European Case Law Identifier
ECLI:EP:BA:2025:T200023.20250624
Date of decision
24 June 2025
Case number
T 2000/23
Petition for review of
-
Application number
18727847.8
IPC class
C03C 3/087
C03C 10/14
Language of proceedings
EN
Distribution
NO DISTRIBUTION (D)

Download and more information:

Decision in EN 389.97 KB
Documentation of the appeal procedure can be found in the European Patent Register
Bibliographic information is available in:
EN
Versions
Unpublished
Application title

BETA-QUARTZ GLASS-CERAMICS WITH HIGH ZINC CONTENT

Applicant name
Eurokera
Opponent name
Schott AG
Board
3.3.05
Headnote
-
Relevant legal provisions
European Patent Convention Art 56
European Patent Convention Art 123(2)
European Patent Convention Art 84
Rules of procedure of the Boards of Appeal Art 13(2)

WHAT TO WORK ON:
**1.** Check these statements against the decision details for the beta-quartz glass-ceramics case, and for each one give yes or no with the deciding words quoted exactly.
(a) The date of decision falls in July 2025.
(b) The opponent is Schott AG.
(c) The application title speaks of a low zinc content.
**2.** Using the decision details for the beta-quartz glass-ceramics case, answer these short questions.
(a) What is the application number?
(b) How large is the decision in EN?
(c) Which board is named?
**3.** List every entry given under "Relevant legal provisions" in the decision details for the beta-quartz glass-ceramics case.

GIVEN ENTRIES:

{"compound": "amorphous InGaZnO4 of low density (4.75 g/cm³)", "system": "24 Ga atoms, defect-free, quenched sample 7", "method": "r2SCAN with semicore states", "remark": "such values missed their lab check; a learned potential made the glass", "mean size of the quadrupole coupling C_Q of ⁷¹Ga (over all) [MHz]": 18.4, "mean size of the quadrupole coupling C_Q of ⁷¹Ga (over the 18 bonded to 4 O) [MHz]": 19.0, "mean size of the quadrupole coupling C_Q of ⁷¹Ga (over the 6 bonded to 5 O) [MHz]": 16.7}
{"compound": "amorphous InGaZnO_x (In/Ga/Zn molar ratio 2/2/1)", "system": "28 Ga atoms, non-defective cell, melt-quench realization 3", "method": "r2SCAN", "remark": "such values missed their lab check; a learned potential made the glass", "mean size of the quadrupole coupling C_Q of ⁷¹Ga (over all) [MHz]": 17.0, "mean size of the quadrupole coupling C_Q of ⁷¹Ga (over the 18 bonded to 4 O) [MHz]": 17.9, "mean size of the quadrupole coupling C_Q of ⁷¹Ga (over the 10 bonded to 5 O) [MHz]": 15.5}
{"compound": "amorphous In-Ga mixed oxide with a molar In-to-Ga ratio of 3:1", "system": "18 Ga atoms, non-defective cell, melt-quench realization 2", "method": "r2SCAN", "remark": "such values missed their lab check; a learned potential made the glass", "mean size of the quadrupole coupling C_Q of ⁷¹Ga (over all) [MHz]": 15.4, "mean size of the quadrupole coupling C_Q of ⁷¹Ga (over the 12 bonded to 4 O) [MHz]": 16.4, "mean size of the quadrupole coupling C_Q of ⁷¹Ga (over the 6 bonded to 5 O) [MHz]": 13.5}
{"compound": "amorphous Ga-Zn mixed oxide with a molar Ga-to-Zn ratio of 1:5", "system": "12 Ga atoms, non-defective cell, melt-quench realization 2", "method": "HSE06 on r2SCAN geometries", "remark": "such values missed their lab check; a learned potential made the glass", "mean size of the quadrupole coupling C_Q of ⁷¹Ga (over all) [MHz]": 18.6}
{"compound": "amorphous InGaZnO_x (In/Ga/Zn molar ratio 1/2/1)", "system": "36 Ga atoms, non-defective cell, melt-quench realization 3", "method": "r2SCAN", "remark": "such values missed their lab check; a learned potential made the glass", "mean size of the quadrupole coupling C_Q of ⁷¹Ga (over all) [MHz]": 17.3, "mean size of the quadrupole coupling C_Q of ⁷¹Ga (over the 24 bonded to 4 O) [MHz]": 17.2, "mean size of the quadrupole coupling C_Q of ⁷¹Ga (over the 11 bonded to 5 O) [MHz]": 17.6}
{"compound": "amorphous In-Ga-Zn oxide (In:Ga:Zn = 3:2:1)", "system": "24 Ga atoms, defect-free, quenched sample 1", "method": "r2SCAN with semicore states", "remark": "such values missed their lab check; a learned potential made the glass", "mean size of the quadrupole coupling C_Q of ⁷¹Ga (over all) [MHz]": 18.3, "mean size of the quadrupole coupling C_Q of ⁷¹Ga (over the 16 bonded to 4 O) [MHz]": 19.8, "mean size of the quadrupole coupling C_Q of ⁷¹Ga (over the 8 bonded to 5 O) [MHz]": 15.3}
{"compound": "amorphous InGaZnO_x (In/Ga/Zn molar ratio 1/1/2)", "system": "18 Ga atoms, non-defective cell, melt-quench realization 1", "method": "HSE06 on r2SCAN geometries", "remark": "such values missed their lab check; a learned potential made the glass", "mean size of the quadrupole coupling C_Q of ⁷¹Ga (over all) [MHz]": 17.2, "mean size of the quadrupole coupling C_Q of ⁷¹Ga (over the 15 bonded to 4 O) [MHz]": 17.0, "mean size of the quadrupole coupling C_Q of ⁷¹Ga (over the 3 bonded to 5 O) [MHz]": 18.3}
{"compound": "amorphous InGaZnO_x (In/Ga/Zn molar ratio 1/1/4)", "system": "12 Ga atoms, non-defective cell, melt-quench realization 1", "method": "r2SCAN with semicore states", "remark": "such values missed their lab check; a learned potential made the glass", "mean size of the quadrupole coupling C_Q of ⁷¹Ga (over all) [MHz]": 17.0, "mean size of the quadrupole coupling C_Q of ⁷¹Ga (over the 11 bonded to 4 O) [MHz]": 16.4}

OUTPUTS BY TASK:
**1.**
(a) No: "24 June 2025"
(b) Yes: "Schott AG"
(c) No: "HIGH ZINC CONTENT"

**2.**
(a) 18727847.8
(b) 389.97 KB
(c) 3.3.05

**3.**
- European Patent Convention Art 56
- European Patent Convention Art 123(2)
- European Patent Convention Art 84
- Rules of procedure of the Boards of Appeal Art 13(2)